A novel deep learning joint visual–acoustic representation framework for bird species classification using AVFusionNet
Bhubneshwar Sharma, Ajay Kumar, Randhir Singh, Parveen Kumar LehanaAbstract
Automated bird species classification is a critical component of biodiversity assessment and ecological monitoring; however, conventional unimodal systems often suffer significant performance degradation in noisy and visually challenging environments. This paper presents AVFusionNet, a novel noise-aware multimodal deep learning framework that integrates visual and acoustic cues for robust bird species recognition. The proposed system employs dual convolutional neural network (CNN)-based feature extractors to learn spatial representations from bird images and temporal–spectral representations from log-Mel spectrograms of vocalizations.
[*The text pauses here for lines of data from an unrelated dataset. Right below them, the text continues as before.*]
# Machine-learning estimates for real and hypothetical materials (not calculations)

When MnAl9FePtAu3 (space group P4/nmm) is calculated with ML-r2SCAN, the figure of merit ρλ along the optimal transport axis is 13.7 ×10⁻¹⁶ Ω m².

We ran ML-r²SCAN shifted to the HSE06 gap on rhombohedral ScZn3N3 (space group R-3m) and found that its ideal solar cell efficiency for a 0.5 μm thick absorber with direct absorption only is 21.8 %.

When monoclinic ReZnBa2O6 (space group P2_1/c) is calculated with ML-r2SCAN, the DFT+SOC formation energy is -2.42 eV atom⁻¹.

When orthorhombic PdNi2La2 (space group Immm) is calculated with ML-r2SCAN, the figure of merit ρλ along the optimal transport axis is 12.1 ×10⁻¹⁶ Ω m².

When orthorhombic C3H7NS (space group P2_12_12_1) is calculated with ML-r2SCAN, the electron polaron effective mass is 4.8 m_e.

When ZrMg2Ag (space group F-43m) is calculated with ML-r2SCAN, the interband ε2 at 0.75 eV is 19.0.

We ran ML-r2SCAN on Ag3Au3Ni2 (space group Pmmm) and found that its largest principal plasma frequency is 5.77 eV.

When monoclinic YK3Cl6 (space group P2_1/c) is calculated with ML-r²SCAN+rVV10, the estimated volumetric deformation potential of the energy gap is 0.13 eV.

When Ba(110) on Ni2B(112) (CuAl2 structure) is calculated with ML-r²SCAN+rVV10, the vertical distance across the interface is 1.97 Å.

When trigonal ReAg36S18Se17 (space group P3m1) is calculated with ML-r²SCAN+rVV10, the largest atom-resolved magnetic moment is 1.09 μ_B.

When Sr2Au4SnSb3 (space group P-3m1) is calculated with ML-r2SCAN, the interband ε2 at 2 eV is 18.7.

We ran ML-r²SCAN+rVV10 on ZrSi2(010) on top of TiSe(10-10) and found that its shortest film–substrate distance is 2.53 Å.

We ran ML-r2SCAN on hexagonal Pt5Sr (space group P6/mmm) and found that its vibrational contribution to the free energy at 1000 K is -488 meV atom⁻¹.

We ran ML-HSE06 on the tetragonal BeHg3Se4(110) surface (space group I-42m) (from the bulk band edges) and found that its conduction band minimum below the vacuum level is 5.12 eV.

We ran ML-HSE06 with spin–orbit coupling on Zn0.3125Cd0.6875S/Ge on GaP(001) and found that its estimated energy gap of Ge is 0.636 eV.

We ran ML-r2SCAN on trigonal AgInZn5La3 (space group P3m1) and found that its cohesive energy of the solid is 2.86 eV atom⁻¹.

We ran ML-r2SCAN on trigonal ZrInRbF6 (space group P-31c) and found that its estimated direct band gap with SOC is 4.11 eV.

When Ca(H2SO4)2(HSO4)2 (space group P21/c) is calculated with ML-r²SCAN+rVV10, the estimated smallest direct band-gap energy Eg,dir is 6.87 eV.

When ferroelectric orthorhombic HfO2(100) covered by Mo3Ga(111) is calculated with ML-r²SCAN+rVV10 with HSE06 band edges (remark: this method failed a lab check), the p-type SBH is 4.30 eV.

We ran ML-r2SCAN on triclinic Sc2La4O9 (space group P1) (at T = 300 K) and found that its median vg (heat carriers) is 2.83 km/s.

We ran ML-r²SCAN with HSE06 band edges on a vacant La site in monoclinic LaSr2SbO6 (space group P2_1/c) (at the defect's most favorable μ limit) (remark: further charges may be stable) and found that its formation energy at the VBM for charge state 0 is 4.30 eV.

We ran ML-r²SCAN+rVV10 shifted to the HSE06 gap on tetragonal NpTl2Se2Cl2 (space group I4/mmm) and found that its refractive-index anisotropy at 589 nm is 0.249.

When tetragonal Ru2AlSb2 (space group I4/mmm) is calculated with ML-r2SCAN, the CIE 1976 lightness is 73.3.

When rhombohedral PdMn3O8 (space group R-3m) (at T = 300 K) is calculated with ML-r²SCAN+U+rVV10, the percentage of lattice thermal conductivity from wave-like tunnelling is 0.3.

We ran ML-r²SCAN shifted to the HSE06 gap on monoclinic IrSbS (space group P2_1/c) and found that its ideal solar cell efficiency for a 0.5 μm thick absorber with direct absorption only is 15.4 %.

When Se10H9PO6Zn (space group P-1) is calculated with ML-r²SCAN+rVV10, the shear wave velocity is 1.53 km/s.

When the monoclinic NiNb2Ge2(11-1) surface (space group C2/m) is calculated with ML-r2SCAN, the tensile surface stress τ averaged over in-plane directions is 2.61 N/m.

We ran ML-r2SCAN on hexagonal PbTiHfN (space group P-6m2) and found that its ρ_calc is 11.3 g/cm³.

When cubic BN(110) on top of CaSO4(010), lattice match 4 is calculated with ML-r²SCAN+rVV10, the shortest film–substrate distance is 1.79 Å.

When monoclinic V2BiSbO8 (space group C2) is calculated with ML-r2SCAN, the amorphous limit of the lattice thermal conductivity is 0.684 W/(m·K).

When monoclinic DyOHS (space group P2_1/m) is calculated with ML-r2SCAN, the DOS effective mass md* of the conduction band is 1.61 m_e.

We ran ML-HSE06 with spin–orbit coupling on the interface of In0.1875Ga0.8125As0.3125Sb0.6875 with AlSb, coherently strained to (001)-oriented GaSb and found that its estimated energy gap of In0.1875Ga0.8125As0.3125Sb0.6875 is 0.292 eV.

A key contribution is an adaptive feature fusion strategy that dynamically prioritizes the more reliable modality under adverse environmental conditions, thereby enhancing robustness and decision stability. A custom multimodal dataset comprising four bird species – Chicken, Crow, Duck, and Parrot – was constructed and evaluated under 10 controlled scenarios involving varying levels of image degradation and acoustic noise. Experimental results show that the proposed model achieves 98.73 % classification accuracy under ideal conditions and maintains performance above 80 % across all degraded scenarios, with accuracy ranging from 82.50 to 93.75 % under visual degradation, 81.25–98.73 % under acoustic noise, and 80–95 % under simultaneous multimodal degradation. These results demonstrate that AVFusionNet provides robust and consistent performance, significantly outperforming conventional CNN, support vector machine (SVM), and random forest approaches, and is well suited for real-time ecological monitoring and intelligent wildlife surveillance applications.